This wholesome dish is a perfect accompaniment with any other dishes and especially great with simple boiled rice, Roti, Pharata, Pitta, Naan or even fresh or toasted bread.”
Ingredients Serves 4-6
150gms yellow spilt dhal or Mung lentils
200gms baby spinach leaves – (you can use frozen spinach leaves they turn out as good)
900 mls water
2 Tbs vegetable oil or ghee to cook – (extra ghee to drizzle on top)
1 medium size onion, finely chopped
1 tsp cumin seeds
2 cloves of garlic (paste)
1 tsp ginger paste
¾ tsp turmeric powder
2 medium size tomatoes – chopped
Few curry leaves
½ tsp garam masala
2-3 whole cloves
2 whole green chillies (optional)
Chopped fresh coriander leaves
Salt to taste
Wash the dhal in cold water. Place the washed dhal/lentils in a deep saucepan.
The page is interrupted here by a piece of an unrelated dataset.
1.01, 27.74], [-0.08, 6.99, 28.99], [-8.58, 2.8, 29.1], [-10.29, 9.56, 28.36], [-8.34, 6.37, 28.83], [-10.28, 1.53, 29.78], [-8.48, 8.8, 29.99], [-6.6, 2.83, 42.99], [-9.9, 2.83, 42.36], [-9.73, 9.34, 42.03], [-9.73, 6.21, 42.03], [-2.02, 0.31, 41.9], [-2.02, 5.35, 41.9], [-2.7, 2.83, 40.74], [-6.05, 2.83, 39.52], [-0.83, 4.4, 39.47], [-0.83, 1.26, 39.47], [-8.6, 0.33, 39.45], [-8.6, 5.33, 39.45], [-9.28, 2.83, 38.21], [-2.27, 2.83, 36.95], [-7.44, 4.46, 36.95], [-7.43, 1.2, 36.95], [-10.01, 5.3, 36.95], [-10.01, 0.36, 36.95], [-5.57, 2.82, 35.69], [-8.83, 2.85, 34.48], [-8.95, 9.39, 34.34], [-8.95, 6.19, 34.38], [-1.15, 0.4, 34.46], [-1.17, 5.29, 34.45], [-1.85, 2.85, 33.27], [-0.06, 7.88, 31.44], [-10.25, 4.37, 31.91], [-10.26, 1.38, 32.01], [-7.76, 0.25, 31.97], [-2.53, 0.37, 32.01], [-1.44, 7.77, 42.99], [-4.75, 7.77, 42.36], [-4.57, 4.4, 42.03], [-4.57, 1.27, 42.03], [-7.18, 5.25, 41.9], [-7.18, 0.41, 41.9], [-7.86, 7.77, 40.74], [-0.9, 7.77, 39.52], [-5.99, 9.34, 39.47], [-5.99, 6.2, 39.47], [-3.45, 5.28, 39.45], [-3.45, 0.38, 39.45], [-4.12, 7.77, 38.21], [-7.43, 7.77, 36.95], [-2.28, 9.4, 36.95], [-2.28, 6.14, 36.95], [-4.86, 0.36, 36.95], [-4.86, 5.3, 36.95], [-0.41, 7.78, 35.69], [-3.65, 7.74, 34.49], [-3.77, 4.42, 34.38], [-3.78, 1.19, 34.34], [-6.33, 5.29, 34.45], [-6.33, 0.36, 34.44], [-6.99, 7.74, 33.31], [-5.2, 2.72, 31.6], [-5.09, 9.25, 32.1], [-5.1, 6.19, 31.96], [-2.55, 5.29, 31.94], [-7.75, 5.34, 31.93]], "relaxed_positions_A": [[-5.15, 1.01, 7.41], [-6.88, 8.01, 7.44], [-5.16, 3.1, 8.46], [-6.88, 0.05, 8.33], [-5.16, 6.94, 8.42], [-6.88, 1.98, 9.46], [-5.16, 8.99, 9.51], [-5.16, 4.05, 10.71], [-6.88, 6.85, 10.79], [-5.16, 1.83, 11.79], [-6.88, 4.95, 11.82], [-5.16, 8.05, 11.82], [-6.88, 3.03, 12.82], [-5.16, 5.83, 12.92], [-5.16, 0.89, 14.11], [-6.88, 7.97, 14.21], [-5.16, 3.09, 15.16], [-6.88, 0.0, 15.22], [-5.16, 6.79, 15.27], [-6.88, 1.91, 16.23], [-5.16, 8.99, 16.32], [-5.16, 4.05, 17.51], [-6.88, 6.85, 17.61], [-5.16, 1.85, 18.57], [-6.88, 4.94, 18.62], [-5.16, 8.04, 18.67], [-6.88, 3.03, 19.63], [-5.16, 5.83, 19.73], [-5.16, 0.89, 20.92], [-6.88, 7.97, 21.01], [-5.16, 3.09, 21.97], [-6.88, 0.0, 22.03], [-5.16, 6.79, 22.08], [-6.88, 1.91, 23.04], [-5.16, 8.99, 23.13], [-5.16, 4.05, 24.32], [-6.88, 6.85, 24.42], [-5.17,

Add the water, cloves, Bay leaves, salt and bring to the boil, then simmer for around 15-20 minutes, until the dhal/lentils start to break down and become soft. (You will need to keep an eye when boiling dhal stirring occasionally and removing the white foam like scum that comes up as the dhal comes to a boil).
Meanwhile, heat the vegetable oil or ghee in a saucepan start to prepare the spice mixture (tarka). Add the sliced onions, cumin seeds, curry leaves, turmeric, ginger and garlic.
Stir all together until golden in colour, add the garam masala, chopped tomatoes, spinach leaves and cook on a gentle heat until the spinach have wilted not but not mushy.
Now add the cooked dhal/lentils to the saucepan and leave to simmer for another 5-10 minutes until all the spices have incorporated into the dhal. Taste for seasoning and add as necessary. Add a handful of the chopped coriander into the mixture. If you are adding chilies, leave them whole and add at the end as a garnish.
Before serving add the rest of the chopped coriander leaves as a garnish. Serve with your desired accompaniment.
Brinda’s Note: You can always add some tempering spices and fried onion on the top to serve.